* _Task item_
Use the article on child custody in Texas to answer these questions.
1. What does Texas law presume that parents will be?
2. How many days of extended summer time does the noncustodial parent have when the parents live more than 100 miles apart?
3. What is the name for any order that differs from the SPO?

* _Supplied passage_
September 16, 2019 | Share
Child Custody in Texas: What is a Standard Possession Order?
The legal right of a non-custodial parent to spend time with his or her children and to now their whereabouts are commonly referred to as “access and visitation” or “possession.” As McKinney family lawyers, we are experienced in helping our clients to understand their parental rights and duties.
In Texas, the law presumes that parents will be “joint managing conservators,” meaning that they will share parental rights and duties. As long as it is in the best interests of the child, the family court will grant these rights and duties to both parents following a divorce.
The starting point, or presumption, for establishing parental rights and duties is the Standard Possession Order (SPO). For parents who live within 100 miles of each other, the SPO provides that the noncustodial parent has visitation:
- The first, third and fifth weekends of every month
- Thursday evenings of each week
- Alternating holidays (such as Thanksgiving every other year)
- An extended period of time (30 days) during the summer vacation
For parents who live more than 100 miles apart:
- The weekend schedule may be the same or reduced to one weekend per month;
- There is no mid-week visitation
- The holiday schedule remains the same (alternating holidays)
- The noncustodial parent has the children every spring break and for a longer extended period (42 days) in the summer
Can the Court Modify the SPO?
The court can modify the SPO based on the child’s best interest. Texas law contains guidelines to help judges make their decision, including the following considerations:
- The desires of the child
- The child’s emotional and physical needs, present and future
- The parenting abilities of the individuals seeking custody
- The programs available to assist parents in promoting the best interests of the child
- The plans for the child
- The stability of the home
- The acts or omissions of the parent, which may indicate the suitability of the existing parent-child relationship.
Can We Modify the SPO?
You and ex-spouse may decide that the Standard Possession Order is unworkable or inappropriate for your family. A “Modified Possession Order” is anything different from the SPO, and can be designed to meet the specific needs of your family.

* _Data_
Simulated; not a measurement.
{"film": "amorphous InGaZnO₄ (cooled at 3 K/ps)", "defect": "an oxygen vacancy", "method": "Plane-wave PAW DFT in VASP 6.6.1, with the potentials In_d, Ga_d_GW, Zn, O and H, at 450 eV, in a periodic amorphous cell of about 72 metal atoms, made self-consistent at the one k-point (¼, ¼, ¼). Each run begins with a rough one in PBEsol, which in a charged cell gives a BRMIX warning, as it starts from neutral atoms. Every run is a single point at a structure that r²SCAN relaxed in our DFT code, in a cell that a learned potential had quenched. A defect's structure is a minimum from a search about one site. It needn't be the lowest there, nor its charge the stable one. The cell has one defect for about 100 O, and a uniform background cancels any charge. Its O are matched to the perfect film's by the least movement, which also names any vacant site, and a distance from the defect is from the nearest of that site and its H. r²SCAN and LAK are meta-GGAs, and HSE06 is a screened hybrid. A hyperfine coupling, as ESR or ENDOR sees it, is between the cell's one unpaired electron and a nucleus, with the atoms at rest, scalar relativity and no spin–orbit coupling. It has an isotropic (Fermi contact) part and a dipolar one, and its principal values include both. The core's polarisation is included for O, and left out for the metals. The nuclear g-factors are 5.586 for ¹H, −0.758 for ¹⁷O, 1.231 for ¹¹⁵In, 1.344 for ⁶⁹Ga and 0.350 for ⁶⁷Zn, from PySCF's table. An atom's spin is that within its own sphere, so the atoms' spins add up to less than one, and H's small sphere holds only about 37% of a neutral H atom's. The spread is the share of the atoms over which the spin lies, by the participation ratio of their spins' sizes. The pattern's standard deviation is that in field of all the ESR lines together, resolved splittings included, from the couplings of all the cell's In, Ga and H, taken as those isotopes, over all directions, at a g of 2 and in a much greater field. It isn't one line's width, and where one nucleus gives most of it, ESR would see separate lines. In, Ga and Zn count as bonded to O within 2.65, 2.35 and 2.5 Å, and to H within 2.45, 2.2 and 2.25, and H to O within 1.3.", "film's_making": "The film is modelled by 8 cubic, periodic and stoichiometric cells of 168 atoms, with no surface and no hydrogen of their own. A learned potential cooled each from a melt, at 3 K/ps from 1,900 to 700 K, at no pressure. r²SCAN relaxed the cells to zero pressure, though a cube keeps a shear stress of about 1 GPa, and aged them: it put a vacancy (neutral, and +2) or a proton at each O, or a hydride beside each metal atom, relaxed, undid that and relaxed again, and kept any form that was over 0.04 eV lower with no O–O or metal–metal bond. A wider search can still find lower ones. A sputtered or ALD film isn't made so, and its structure may differ.", "known_errors": "Such a form is almost never the stable one, and many sites have none. Of our first 600, 99% lay over the mean of the two neighbouring charges in HSE06, and a neutral H atom by 1.7 to 3.0 eV. In eight small radicals in r²SCAN, each element's largest principal values were on average within 3% of those of PySCF with all electrons. In another, whose spin lies in a p orbital of O, r²SCAN's isotropic part there was 50% too large, and HSE06's 4%. At a Zn with spin in its d shell, the core's term that is left out can exceed the isotropic coupling. In six defects' cells in r²SCAN, four k-points moved the largest isotropic coupling by at most 3%, though in three the gap closed, so a larger cell, which wasn't tried, might not hold the electron so. LAK's and HSE06's values are at r²SCAN's structure, and would differ at their own. No second code has repeated a film.", "lab_check": "Against the largest principal values at ten nuclei, of interstitial Zn in ZnSe, H in CaF₂, muonium in MgO and the radicals ZnH, GaO and InO, HSE06's median miss was 5%, with eight within 30%, which passes our bars of 15% and three quarters. r²SCAN's was 5%, and LAK's 6%. But the only Ga and In among them, in GaO and InO, were 46 and 68% too small in HSE06, 30 and 44% in r²SCAN, and 10 and 12% in LAK. We found no measured coupling of a vacancy, or in a film.", "series": "Hyperfine couplings: oxygen vacancies in amorphous InGaZnO₄ (cooled at 3 K/ps)", "cell": {"name": "cell 1, site 120", "atoms_with_no_defect": "In24 Ga24 Zn24 O96", "side_Å": 12.86, "film's_density_g/cm³": 5.88}, "charge": "+1", "metals_about_the_vacant_site_in_the_perfect_film": "InGaZn2", "atoms_within_4_Å_of_the_defect_or_described_below,_by_their_numbers_in_this_cell,_xyz_in_Å": "the vacant site: 0.00 0.00 0.00; Ga 40: -0.49 -1.63 -0.77; Zn 59: -1.26 -0.06 1.52; Zn 70: 0.35 1.54 -1.68; In 11: 2.16 0.63 1.01; O 86: 1.33 -0.91 2.01; O 134: 1.65 2.22 -0.32; O 156: 1.26 0.04 -2.53; O 80: -1.52 2.02 -1.42; O 107: 0.02 -2.86 0.52; O 108: -2.15 -1.31 -1.46; O 135: -0.49 2.58 1.50; Zn 66: -2.80 0.52 -1.07; O 165: -2.76 1.12 0.80; O 119: 0.49 -2.66 -1.97; Ga 28: -1.83 2.95 0.20; O 150: -0.66 0.57 3.38; O 88: -2.01 -1.62 2.41; O 117: 3.75 0.23 -0.23; Ga 27: 1.57 -1.70 -3.08; In 14: 2.03 -2.89 1.79; In 7: -2.81 -1.28 -3.47; In 1: 0.87 -4.37 -0.71", "electrons": "one more than O²⁻, OH⁻, H⁻ and H₂ need", "energy_over_the_mean_of_the_two_neighbouring_charges'_forms_in_HSE06_in_dft,_which_is_positive_if_this_form_is_never_the_stable_one_eV": 0.87, "spin's_spread": {"r²SCAN": 0.053, "LAK": 0.052, "HSE06": 0.047}, "atom_with_the_most_spin_in_its_sphere": {"r²SCAN": "Ga 40", "LAK": "Ga 40", "HSE06": "Ga 40"}, "nuclei,_which_are_any_H_and_the_atoms_with_the_most_spin_or_contact_density": [{"nucleus": "⁶⁹Ga of atom 40", "neighbours": "O at 1.83, 1.86 and 1.86 Å; nearest metal Zn at 2.88 Å", "from_the_defect_Å": 1.87, "in_the_perfect_film": "O at 1.84, 1.85, 1.85 and 1.87 Å; nearest metal Zn at 2.96 Å", "moved_from_there_Å": 0.08, "spin_in_s,_p_and_d": {"r²SCAN": "0.070 0.083 0.013", "LAK": "0.071 0.083 0.012", "HSE06": "0.073 0.086 0.015"}, "isotropic_coupling_MHz": {"r²SCAN": 1343, "LAK": 1379, "HSE06": 1372}, "principal_values_MHz": {"r²SCAN": [1286, 1292, 1451], "LAK": [1320, 1322, 1496], "HSE06": [1313, 1317, 1485]}}, {"nucleus": "¹⁷O of atom 108", "neighbours_(and_how_many_O_each_metal_has)": "Ga at 1.83 Å (3 O), Zn at 1.99 Å (4 O), In at 2.11 Å (5 O)", "from_the_defect_Å": 2.91, "in_the_perfect_film": "Ga at 1.84 Å (4 O), Zn at 1.99 Å (4 O), In at 2.10 Å (6 O)", "moved_from_there_Å": 0.05, "spin_in_s,_p_and_d": {"r²SCAN": "0.007 0.068 0.000", "LAK": "0.007 0.072 0.000", "HSE06": "0.007 0.067 0.000"}, "isotropic_coupling_MHz": {"r²SCAN": -62.1, "LAK": -64.3, "HSE06": -63.1}, "principal_values_MHz": {"r²SCAN": [-48.3, -48.7, -89.4], "LAK": [-50.9, -51.2, -90.7], "HSE06": [-49.0, -49.7, -90.6]}}, {"nucleus": "⁶⁷Zn of atom 59", "neighbours": "O at 1.94, 2.04 and 2.06 Å; nearest metal Ga at 2.88 Å", "from_the_defect_Å": 1.97, "in_the_perfect_film": "O at 1.97, 1.97, 2.04 and 2.07 Å; nearest metal In at 2.89 Å", "moved_from_there_Å": 0.11, "spin_in_s,_p_and_d": {"r²SCAN": "0.031 0.033 0.008", "LAK": "0.030 0.033 0.009", "HSE06": "0.032 0.033 0.007"}, "isotropic_coupling_MHz": {"r²SCAN": 137, "LAK": 128, "HSE06": 139}, "principal_values_MHz": {"r²SCAN": [129, 131, 149], "LAK": [120, 122, 142], "HSE06": [131, 133, 152]}}, {"nucleus": "¹⁷O of atom 107", "neighbours_(and_how_many_O_each_metal_has)": "Ga at 1.86 Å (3 O), In at 2.12 Å (6 O), In at 2.16 Å (6 O), In at 2.37 Å (6 O)", "from_the_defect_Å": 2.91, "in_the_perfect_film": "Ga at 1.87 Å (4 O), In at 2.12 Å (6 O), In at 2.14 Å (6 O), In at 2.40 Å (6 O)", "moved_from_there_Å": 0.06, "spin_in_s,_p_and_d": {"r²SCAN": "0.005 0.052 0.000", "LAK": "0.005 0.054 0.000", "HSE06": "0.006 0.051 0.000"}, "isotropic_coupling_MHz": {"r²SCAN": -47.3, "LAK": -49.0, "HSE06": -49.0}, "principal_values_MHz": {"r²SCAN": [-36.7, -36.9, -68.3], "LAK": [-38.5, -38.8, -69.8], "HSE06": [-38.3, -38.5, -70.0]}}, {"nucleus": "¹¹⁵In of atom 7", "neighbours": "O at 2.11, 2.12, 2.22, 2.24 and 2.29 Å; nearest metal Zn at 3.00 Å", "from_the_defect_Å": 4.64, "in_the_perfect_film": "O at 2.10, 2.13, 2.24, 2.25, 2.32 and 2.59 Å; nearest metal Zn at 2.99 Å", "moved_from_there_Å": 0.06, "spin_in_s,_p_and_d": {"r²SCAN": "0.006 0.004 0.001", "LAK": "0.006 0.004 0.001", "HSE06": "0.006 0.004 0.001"}, "isotropic_coupling_MHz": {"r²SCAN": 183, "LAK": 151, "HSE06": 176}, "principal_values_MHz": {"r²SCAN": [179, 179, 192], "LAK": [147, 147, 160], "HSE06": [172, 172, 185]}}, {"nucleus": "¹¹⁵In of atom 1", "neighbours": "O at 2.12, 2.12, 2.16, 2.16, 2.18 and 2.57 Å; nearest metal Ga at 2.86 Å", "from_the_defect_Å": 4.51, "in_the_perfect_film": "O at 2.12, 2.12, 2.16, 2.17, 2.18 and 2.49 Å; nearest metal Ga at 2.86 Å", "moved_from_there_Å": 0.05, "spin_in_s,_p_and_d": {"r²SCAN": "0.003 0.001 0.000", "LAK": "0.003 0.001 0.000", "HSE06": "0.003 0.001 0.000"}, "isotropic_coupling_MHz": {"r²SCAN": 90.4, "LAK": 74.2, "HSE06": 88.4}, "principal_values_MHz": {"r²SCAN": [88.9, 89.2, 93.2], "LAK": [72.7, 73.1, 76.9], "HSE06": [86.7, 87.1, 91.3]}}], "ESR_pattern's_standard_deviation_mT": {"whole": {"r²SCAN": 58.3, "LAK": 58.2, "HSE06": 59.0}, "without_the_nucleus_that_adds_most": {"r²SCAN": 22.6, "LAK": 18.5, "HSE06": 21.6}}, "run_times": ["r²SCAN single point with spin, and hyperfine couplings, in VASP (167 atoms): 3,154 s on 16 vCPUs (AMD EPYC).", "LAK single point with spin, and hyperfine couplings, in VASP (167 atoms): 1,528 s on 16 vCPUs (Intel Xeon).", "HSE06 single point with spin, and hyperfine couplings, in VASP (167 atoms): 3,170 s on 32 vCPUs (AMD EPYC)."]}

* _Answer for this exercise_
1. Joint managing conservators
2. 42 days
3. A Modified Possession Order